PETALING JAYA: Heineken Malaysia Bhd says it has opted to tighten its belt amid the challenging market condition via various cost management measures and will not increcase prices of products any time soon.

Its finance director Teo Hong Keng said any price increase will only be carried out on the basis of commercial consideration, which among others include commodity price hikes on the backdrop of global uncertainties.

“We need to weigh it out first to see if the market can accept a price increase. However, in a soft market such as this, we have resorted to tightening our belts to keep costs down,” said Teo at the sidelines of Heineken’s financial results announcement for the quarter ended Dec 31, 2016.

Heineken last increased price of products in July, 2016 after the implementation of Anti Profiteering Act.

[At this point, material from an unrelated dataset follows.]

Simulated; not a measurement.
{"formula": "Zr2W4Zn3C3", "space_group": "C2/c", "property": "orbital make-up of the electronic states", "method": {"name": "r²SCAN, with Löwdin's projections of the states", "program": "our DFT code", "known_error": "In our tests on 61 crystals, our DFT code and VASP agreed within 0.05 eV on a centre and 1 point on a share nine times in ten, but another choice of orbitals often changes a share by 10 to 60% of itself, and typically moves a centre by 0.1 eV, or by 0.3 for an early metal's d and 0.7 for a metal's p."}, "notes": ["Our DFT code projects the states on free atoms' orbitals, made orthogonal by Löwdin's method, and our own script averages over energy, so counts and shares are approximate.", "A shell's centre is the mean energy of the middle 80% of its filled states, over all its element's atoms, and its marks are the means around their 10% and 90% points. Its count includes its share of the bonds, so a formally empty shell has one too.", "In our tests against measurement (in arXiv:1505.05245 and arXiv:2007.11150), r²SCAN put the d states of Zn and Cd 1.6 to 3.2 eV too high.", "Energies are from the Fermi level, and states are counted down to −17 eV. A shell may have gaps between its marks, so its centre is a mean and needn't be a level. Weight in a distant band can pull a mark far out, and the centre too.", "Densities of states are of both spins, and are converged to about 5%, except beside narrow peaks and in dips. Those at the Fermi level are averaged over about 0.1 eV, so beside a steep edge they take in its tail.", "The rest of the states lies in shells that aren't named, such as most elements' outer s, or in no orbital, as between the atoms. Most metals' empty p shells aren't projected on, so their neighbours' counts and shares take in part of that weight.", "These states are calculated without spin–orbit coupling, which would split W 5d."], "values": {"filled_shells": {"Zr 4d": {"electrons_per_atom": 3.1, "centre_eV": -2.85, "lower_mark_eV": -7.8, "upper_mark_eV": -0.5}, "W 5d": {"electrons_per_atom": 5.0, "centre_eV": -3.69, "lower_mark_eV": -8.4, "upper_mark_eV": -0.8}, "Zn 3d": {"electrons_per_atom": 9.9, "centre_eV": -7.37, "lower_mark_eV": -7.8, "upper_mark_eV": -6.9}, "C 2p": {"electrons_per_atom": 3.2, "centre_eV": -5.53, "lower_mark_eV": -7.4, "upper_mark_eV": -3.1}}, "states_at_the_fermi_level_per_eV_per_atom": 0.38, "mean_states_per_eV_per_atom_in_ranges_from_the_fermi_level": {"−1.5 to 0 eV": 0.43, "−0.3 to 0 eV": 0.35, "0 to 0.3 eV": 0.37, "0 to 1.5 eV": 0.47}, "shares_at_the_fermi_level_percent": {"W 5d": 60, "Zr 4d": 22, "C 2p": 6, "Zn 3d": 1, "the rest": 10}, "states_at_the_fermi_level_per_eV_per_atom_of_its_element": {"Zr 4d": 0.5, "W 5d": 0.68, "Zn 3d": 0.018, "C 2p": 0.086}}, "structure": {"cell": {"a": 9.251, "b": 5.355, "c": 13.853, "beta": 103.25}, "sites": [["Zr", "8f", 0.0422, 0.0815, 0.8863], ["W", "8f", 0.1105, 0.4079, 0.0799], ["W", "8f", 0.2273, 0.4207, 0.42], ["Zn", "4e", 0, 0.4282, 0.25], ["Zn", "8f", 0.2444, 0.1583, 0.2513], ["C", "4c", 0.25, 0.25, 0], ["C", "8f", 0.0828, 0.2477, 0.4999]], "relaxed_in": "r²SCAN", "starting_structure": "a calculated one from the Open Quantum Materials Database"}, "ground_state": {"method": "r²SCAN", "program": "our DFT code", "energy_above_hull_meV_per_atom": 74, "magnetic_order": "none"}, "notes_on_the_results": {"notes": ["Within 1.5 eV of the Fermi level the density of states, per eV and atom and averaged over about 0.1 eV, is highest (0.62) at +1.20 eV. Within 1.5 eV of the Fermi level it is lowest (0.33) at −0.10 eV."]}, "run_times": {"this_property": ["Our DFT code, r²SCAN single point with density of states (24 atoms, 8×8×8 k-mesh, 15×15×15 k-mesh for the density of states): 9.1 min on 16 vCPUs (Intel Xeon)."]}}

Teo said because the company was part of Heineken N V, it benefitted them as the group purchased raw materials under the global procurement.

Hence it wasn’t too worried about the rising raw material prices.

Despite the subdued economic landscape, Heineken posted a good set of results for its financial quarter ended Dec 31, 2016.

Its net profit was up 15.2% at RM104.68mil from RM90.84mil, a year ago, on improved cost efficiency in commercial spend, benefits from Project Breakout - an integrated system that optimised efficiencies in the entire value chain from brewery to trade as well as savings from global procurement initiatives.

The market leader declared a final dividend of 60 sen, which will be paid out in May.

Meanwhile, managing director Hans Essaadi said Heineken’s effective sales execution and robust growth in the off-trade segment and continued volume growth for Heineken and Guinness premium brands were drivers for better revenue growth.

“We are in a dialogue session with the ministry with regards to the Anti Profiteering Act, as constant freeze in price hikes does have an impact.

“We will see if it works to raise prices only if input costs go up,” he noted.

In the meantime, Essadi expects the year to be challenging due to global and domestic economic uncertainties, cautious consumer spending, increase in regulatory requirements and rising demand for contraband products.

“We will nevertheless continue to leverage on integrated global supply chain, strengthening our iconic portfolio and investing in developing our people,” he concluded.